• Required actions:
[1] List the three kinds of storage for which the message on slow collective MPI file IO quotes a speed gain, and give the stated gain for each.
[2] According to the message on slow collective MPI file IO, what follows the file name in the name of the file that each MPI process opens?

Re: [OMPI users] Slow collective MPI File IO

Dong-In Kang via users Mon, 06 Apr 2020 08:10:26 -0700

Yes, I agree with you.
I think I did the test using each file per MPI process.
Each MPI process opens a file with the file name followed by its rank using
MPI_File_open(MPI_COMM_SELF, ...).
It showed a few times better performance (with np=4 or 8 on my workstation)
than single MPI process  (with np = 1) can achieve.
As I mentioned before I could get:
"As for the local disk, at least 2 times faster than single MPI process can
achieve.
As for the ramdisk, at least 5 times faster.
Luster, I know that it is at least 7-8 times or more faster depending on
the configuration.".
However, when a single file is shared by multiple MPI processes (np > 1),
the sum of write speed of all MPI processes is at most the performance of
run with a single MPI process run(np = 1).

• Provided information:
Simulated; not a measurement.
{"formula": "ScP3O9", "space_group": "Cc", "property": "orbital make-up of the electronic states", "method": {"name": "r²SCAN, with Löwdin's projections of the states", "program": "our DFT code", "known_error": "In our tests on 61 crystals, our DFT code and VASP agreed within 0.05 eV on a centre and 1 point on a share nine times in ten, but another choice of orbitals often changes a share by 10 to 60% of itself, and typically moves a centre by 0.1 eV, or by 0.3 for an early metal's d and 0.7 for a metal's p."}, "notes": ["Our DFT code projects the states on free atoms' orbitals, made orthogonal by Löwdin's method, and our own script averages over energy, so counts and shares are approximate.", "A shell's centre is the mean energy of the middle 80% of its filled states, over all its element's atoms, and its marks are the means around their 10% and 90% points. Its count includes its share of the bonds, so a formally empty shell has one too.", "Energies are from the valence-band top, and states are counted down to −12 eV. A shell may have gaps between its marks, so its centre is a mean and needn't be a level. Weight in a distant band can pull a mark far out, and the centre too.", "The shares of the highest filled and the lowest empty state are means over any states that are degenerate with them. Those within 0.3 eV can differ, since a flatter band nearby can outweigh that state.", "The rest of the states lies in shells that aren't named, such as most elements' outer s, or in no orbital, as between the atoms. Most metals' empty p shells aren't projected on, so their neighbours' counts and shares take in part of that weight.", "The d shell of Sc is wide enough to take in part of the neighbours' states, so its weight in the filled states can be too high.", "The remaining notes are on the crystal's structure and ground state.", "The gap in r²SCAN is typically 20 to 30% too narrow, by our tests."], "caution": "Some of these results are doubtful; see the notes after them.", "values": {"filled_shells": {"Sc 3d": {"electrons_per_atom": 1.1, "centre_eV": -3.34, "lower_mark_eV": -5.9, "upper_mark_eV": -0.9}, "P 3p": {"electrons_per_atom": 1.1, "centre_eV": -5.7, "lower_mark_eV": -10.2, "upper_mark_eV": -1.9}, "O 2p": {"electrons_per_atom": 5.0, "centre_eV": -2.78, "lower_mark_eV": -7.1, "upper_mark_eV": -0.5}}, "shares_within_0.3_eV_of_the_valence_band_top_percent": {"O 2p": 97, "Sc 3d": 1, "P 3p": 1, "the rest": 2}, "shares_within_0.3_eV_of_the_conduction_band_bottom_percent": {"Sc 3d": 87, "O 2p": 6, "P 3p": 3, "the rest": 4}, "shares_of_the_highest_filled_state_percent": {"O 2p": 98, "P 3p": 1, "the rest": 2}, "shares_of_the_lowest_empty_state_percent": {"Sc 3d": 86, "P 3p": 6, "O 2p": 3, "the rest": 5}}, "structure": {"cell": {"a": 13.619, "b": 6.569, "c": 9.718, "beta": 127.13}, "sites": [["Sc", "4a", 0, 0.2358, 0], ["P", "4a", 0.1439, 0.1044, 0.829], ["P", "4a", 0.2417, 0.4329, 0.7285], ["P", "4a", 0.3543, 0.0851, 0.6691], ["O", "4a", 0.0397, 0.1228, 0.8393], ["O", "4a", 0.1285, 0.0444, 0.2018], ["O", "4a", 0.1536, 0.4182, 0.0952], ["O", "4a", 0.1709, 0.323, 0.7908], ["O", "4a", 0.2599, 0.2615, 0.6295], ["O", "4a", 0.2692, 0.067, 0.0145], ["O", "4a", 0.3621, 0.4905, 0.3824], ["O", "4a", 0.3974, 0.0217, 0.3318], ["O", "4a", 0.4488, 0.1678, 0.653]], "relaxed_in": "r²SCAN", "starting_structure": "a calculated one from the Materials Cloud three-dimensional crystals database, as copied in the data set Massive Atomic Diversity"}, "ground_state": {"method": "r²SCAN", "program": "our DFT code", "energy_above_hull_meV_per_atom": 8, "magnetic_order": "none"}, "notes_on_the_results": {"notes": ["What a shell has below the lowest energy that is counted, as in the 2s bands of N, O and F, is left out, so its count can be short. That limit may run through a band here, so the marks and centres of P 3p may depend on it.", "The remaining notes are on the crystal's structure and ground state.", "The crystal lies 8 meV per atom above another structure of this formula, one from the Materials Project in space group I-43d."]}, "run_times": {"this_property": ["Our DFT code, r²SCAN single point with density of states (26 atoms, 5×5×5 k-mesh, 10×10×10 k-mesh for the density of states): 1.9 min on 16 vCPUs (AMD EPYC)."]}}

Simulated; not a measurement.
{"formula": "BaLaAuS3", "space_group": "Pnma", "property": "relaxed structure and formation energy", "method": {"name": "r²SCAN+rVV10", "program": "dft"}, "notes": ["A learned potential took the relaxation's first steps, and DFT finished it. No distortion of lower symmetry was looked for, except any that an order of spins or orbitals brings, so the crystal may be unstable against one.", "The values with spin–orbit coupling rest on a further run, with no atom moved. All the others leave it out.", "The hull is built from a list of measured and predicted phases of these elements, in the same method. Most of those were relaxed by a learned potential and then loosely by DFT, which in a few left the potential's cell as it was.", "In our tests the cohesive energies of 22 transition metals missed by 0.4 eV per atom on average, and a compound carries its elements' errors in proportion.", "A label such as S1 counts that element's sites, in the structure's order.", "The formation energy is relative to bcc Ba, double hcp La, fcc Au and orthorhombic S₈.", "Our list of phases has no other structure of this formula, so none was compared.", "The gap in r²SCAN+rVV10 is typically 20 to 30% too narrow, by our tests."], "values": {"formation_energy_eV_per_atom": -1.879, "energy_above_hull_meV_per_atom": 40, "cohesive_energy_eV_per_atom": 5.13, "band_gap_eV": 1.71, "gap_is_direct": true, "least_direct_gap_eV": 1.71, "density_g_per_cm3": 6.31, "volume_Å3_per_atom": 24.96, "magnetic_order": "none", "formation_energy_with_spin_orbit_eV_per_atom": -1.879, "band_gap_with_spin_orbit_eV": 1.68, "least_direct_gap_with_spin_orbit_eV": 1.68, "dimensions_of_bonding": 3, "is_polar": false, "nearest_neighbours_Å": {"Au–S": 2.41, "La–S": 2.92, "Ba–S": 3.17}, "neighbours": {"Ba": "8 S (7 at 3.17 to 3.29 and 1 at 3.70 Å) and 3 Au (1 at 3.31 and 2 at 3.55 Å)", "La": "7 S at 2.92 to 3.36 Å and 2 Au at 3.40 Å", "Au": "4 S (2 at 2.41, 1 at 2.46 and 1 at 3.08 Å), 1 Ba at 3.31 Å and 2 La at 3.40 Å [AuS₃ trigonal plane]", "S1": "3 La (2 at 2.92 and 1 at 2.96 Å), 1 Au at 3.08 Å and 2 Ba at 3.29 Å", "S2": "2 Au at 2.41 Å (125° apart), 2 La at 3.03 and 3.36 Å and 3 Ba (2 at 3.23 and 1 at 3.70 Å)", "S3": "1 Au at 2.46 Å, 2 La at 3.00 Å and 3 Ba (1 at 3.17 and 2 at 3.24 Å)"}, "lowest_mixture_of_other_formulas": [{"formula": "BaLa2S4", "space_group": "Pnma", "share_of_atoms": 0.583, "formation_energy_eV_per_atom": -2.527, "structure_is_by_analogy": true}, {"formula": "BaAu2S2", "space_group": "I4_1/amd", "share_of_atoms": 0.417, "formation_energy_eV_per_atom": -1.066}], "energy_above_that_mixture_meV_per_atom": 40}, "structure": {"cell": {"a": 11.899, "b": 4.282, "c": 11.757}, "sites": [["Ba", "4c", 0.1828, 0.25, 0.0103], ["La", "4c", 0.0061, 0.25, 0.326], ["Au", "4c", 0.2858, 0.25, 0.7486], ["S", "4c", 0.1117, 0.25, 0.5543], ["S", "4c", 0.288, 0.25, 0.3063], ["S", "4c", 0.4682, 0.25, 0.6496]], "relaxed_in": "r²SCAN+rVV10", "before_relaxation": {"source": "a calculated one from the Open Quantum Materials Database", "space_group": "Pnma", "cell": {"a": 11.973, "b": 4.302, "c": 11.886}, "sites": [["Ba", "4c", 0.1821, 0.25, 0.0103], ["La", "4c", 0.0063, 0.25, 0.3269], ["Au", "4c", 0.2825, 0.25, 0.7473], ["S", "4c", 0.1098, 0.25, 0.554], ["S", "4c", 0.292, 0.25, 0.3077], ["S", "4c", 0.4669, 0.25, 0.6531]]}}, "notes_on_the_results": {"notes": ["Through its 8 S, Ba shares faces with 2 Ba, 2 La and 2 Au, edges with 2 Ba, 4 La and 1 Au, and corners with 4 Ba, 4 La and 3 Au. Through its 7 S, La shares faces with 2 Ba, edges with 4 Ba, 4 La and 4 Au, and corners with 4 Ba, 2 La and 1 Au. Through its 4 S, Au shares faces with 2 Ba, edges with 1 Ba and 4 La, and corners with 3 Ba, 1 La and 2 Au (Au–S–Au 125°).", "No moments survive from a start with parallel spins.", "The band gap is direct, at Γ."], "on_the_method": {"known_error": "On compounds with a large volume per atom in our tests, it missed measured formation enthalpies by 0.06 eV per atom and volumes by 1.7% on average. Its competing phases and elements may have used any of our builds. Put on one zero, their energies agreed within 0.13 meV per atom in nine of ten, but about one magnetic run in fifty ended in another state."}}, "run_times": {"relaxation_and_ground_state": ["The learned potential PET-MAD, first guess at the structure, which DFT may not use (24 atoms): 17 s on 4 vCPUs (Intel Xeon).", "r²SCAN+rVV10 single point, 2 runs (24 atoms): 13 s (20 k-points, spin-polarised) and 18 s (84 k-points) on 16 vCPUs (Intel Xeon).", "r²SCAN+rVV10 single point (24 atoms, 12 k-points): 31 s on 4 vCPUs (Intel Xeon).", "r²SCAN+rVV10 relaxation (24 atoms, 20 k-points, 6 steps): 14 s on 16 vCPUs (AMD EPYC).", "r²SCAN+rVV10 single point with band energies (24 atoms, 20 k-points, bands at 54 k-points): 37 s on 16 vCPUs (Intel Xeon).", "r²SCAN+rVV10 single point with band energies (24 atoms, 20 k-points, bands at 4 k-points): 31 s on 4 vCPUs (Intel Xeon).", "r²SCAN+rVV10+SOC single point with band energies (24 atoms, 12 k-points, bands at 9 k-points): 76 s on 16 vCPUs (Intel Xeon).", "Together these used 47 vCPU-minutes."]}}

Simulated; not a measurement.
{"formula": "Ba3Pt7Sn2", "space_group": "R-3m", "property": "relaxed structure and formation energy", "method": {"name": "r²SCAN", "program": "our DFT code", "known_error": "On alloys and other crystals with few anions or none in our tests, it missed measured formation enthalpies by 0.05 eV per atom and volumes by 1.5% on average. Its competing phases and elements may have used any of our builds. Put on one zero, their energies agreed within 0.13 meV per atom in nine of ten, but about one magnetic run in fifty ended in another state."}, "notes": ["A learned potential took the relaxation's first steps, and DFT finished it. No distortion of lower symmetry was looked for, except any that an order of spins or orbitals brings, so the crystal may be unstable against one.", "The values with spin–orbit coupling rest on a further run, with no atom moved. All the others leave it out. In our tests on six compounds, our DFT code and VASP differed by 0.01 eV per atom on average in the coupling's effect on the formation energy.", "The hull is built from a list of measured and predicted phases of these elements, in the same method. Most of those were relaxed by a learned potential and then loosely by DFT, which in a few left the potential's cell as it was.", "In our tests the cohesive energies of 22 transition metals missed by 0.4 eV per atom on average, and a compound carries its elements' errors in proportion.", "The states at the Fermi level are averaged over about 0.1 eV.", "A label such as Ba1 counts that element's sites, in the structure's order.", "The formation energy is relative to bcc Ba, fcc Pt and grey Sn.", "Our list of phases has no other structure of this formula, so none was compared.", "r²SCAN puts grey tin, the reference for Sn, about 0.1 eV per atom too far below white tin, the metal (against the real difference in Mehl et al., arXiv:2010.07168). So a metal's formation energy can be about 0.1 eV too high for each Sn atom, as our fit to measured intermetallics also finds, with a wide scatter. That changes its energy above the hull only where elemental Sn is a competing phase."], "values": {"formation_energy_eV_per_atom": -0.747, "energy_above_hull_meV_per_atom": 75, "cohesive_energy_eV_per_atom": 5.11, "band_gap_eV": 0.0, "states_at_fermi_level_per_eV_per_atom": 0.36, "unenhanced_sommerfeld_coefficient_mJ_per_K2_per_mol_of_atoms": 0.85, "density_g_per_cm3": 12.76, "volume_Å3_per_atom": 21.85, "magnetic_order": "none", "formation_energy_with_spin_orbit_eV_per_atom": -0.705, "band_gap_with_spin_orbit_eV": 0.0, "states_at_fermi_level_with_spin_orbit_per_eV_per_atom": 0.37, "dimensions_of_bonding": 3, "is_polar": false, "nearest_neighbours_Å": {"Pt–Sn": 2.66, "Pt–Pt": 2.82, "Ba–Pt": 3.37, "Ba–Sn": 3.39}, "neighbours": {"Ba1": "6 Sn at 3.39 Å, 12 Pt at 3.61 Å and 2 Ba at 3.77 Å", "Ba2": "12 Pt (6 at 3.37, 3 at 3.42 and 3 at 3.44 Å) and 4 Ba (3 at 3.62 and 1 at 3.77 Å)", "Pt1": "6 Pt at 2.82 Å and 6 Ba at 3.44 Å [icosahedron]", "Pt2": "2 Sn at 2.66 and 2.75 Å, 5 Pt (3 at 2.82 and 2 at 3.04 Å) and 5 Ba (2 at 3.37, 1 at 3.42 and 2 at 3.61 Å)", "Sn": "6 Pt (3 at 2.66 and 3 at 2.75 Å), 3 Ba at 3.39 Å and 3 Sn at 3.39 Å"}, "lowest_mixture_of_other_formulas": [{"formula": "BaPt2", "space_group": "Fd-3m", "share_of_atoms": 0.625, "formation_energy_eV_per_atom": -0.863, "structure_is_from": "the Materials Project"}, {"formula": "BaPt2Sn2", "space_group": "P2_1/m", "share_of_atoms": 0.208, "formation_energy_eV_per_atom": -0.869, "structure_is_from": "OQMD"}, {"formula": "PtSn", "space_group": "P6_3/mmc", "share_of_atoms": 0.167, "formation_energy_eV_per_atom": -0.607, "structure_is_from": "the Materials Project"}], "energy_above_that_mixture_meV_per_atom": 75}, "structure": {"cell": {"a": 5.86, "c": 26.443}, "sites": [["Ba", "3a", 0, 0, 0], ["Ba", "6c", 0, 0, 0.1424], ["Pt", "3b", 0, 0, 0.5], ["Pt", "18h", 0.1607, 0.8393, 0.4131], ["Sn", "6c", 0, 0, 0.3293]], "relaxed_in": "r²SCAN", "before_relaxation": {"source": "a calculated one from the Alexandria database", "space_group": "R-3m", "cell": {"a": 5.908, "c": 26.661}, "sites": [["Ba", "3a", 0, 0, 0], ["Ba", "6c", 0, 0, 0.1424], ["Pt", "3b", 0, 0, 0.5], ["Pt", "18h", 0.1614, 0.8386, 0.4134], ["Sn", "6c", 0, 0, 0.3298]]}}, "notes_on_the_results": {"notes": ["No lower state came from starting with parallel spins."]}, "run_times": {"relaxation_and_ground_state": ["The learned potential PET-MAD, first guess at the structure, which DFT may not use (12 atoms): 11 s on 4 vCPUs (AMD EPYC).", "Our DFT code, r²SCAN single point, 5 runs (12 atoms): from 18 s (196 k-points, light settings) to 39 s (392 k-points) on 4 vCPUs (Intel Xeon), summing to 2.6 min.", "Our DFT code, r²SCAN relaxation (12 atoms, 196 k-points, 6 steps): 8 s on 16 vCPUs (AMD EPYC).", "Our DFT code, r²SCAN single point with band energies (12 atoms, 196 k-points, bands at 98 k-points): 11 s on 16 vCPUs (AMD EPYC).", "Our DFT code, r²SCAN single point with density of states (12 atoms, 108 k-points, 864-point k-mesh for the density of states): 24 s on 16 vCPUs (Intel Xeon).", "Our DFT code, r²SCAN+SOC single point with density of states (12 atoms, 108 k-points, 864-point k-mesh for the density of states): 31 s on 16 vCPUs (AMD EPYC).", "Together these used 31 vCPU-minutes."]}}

• Numbered responses:
[1]
- Local disk: at least 2 times faster than a single MPI process can achieve
- Ramdisk: at least 5 times faster
- Luster: at least 7-8 times or more faster depending on the configuration

[2] The rank of the MPI process.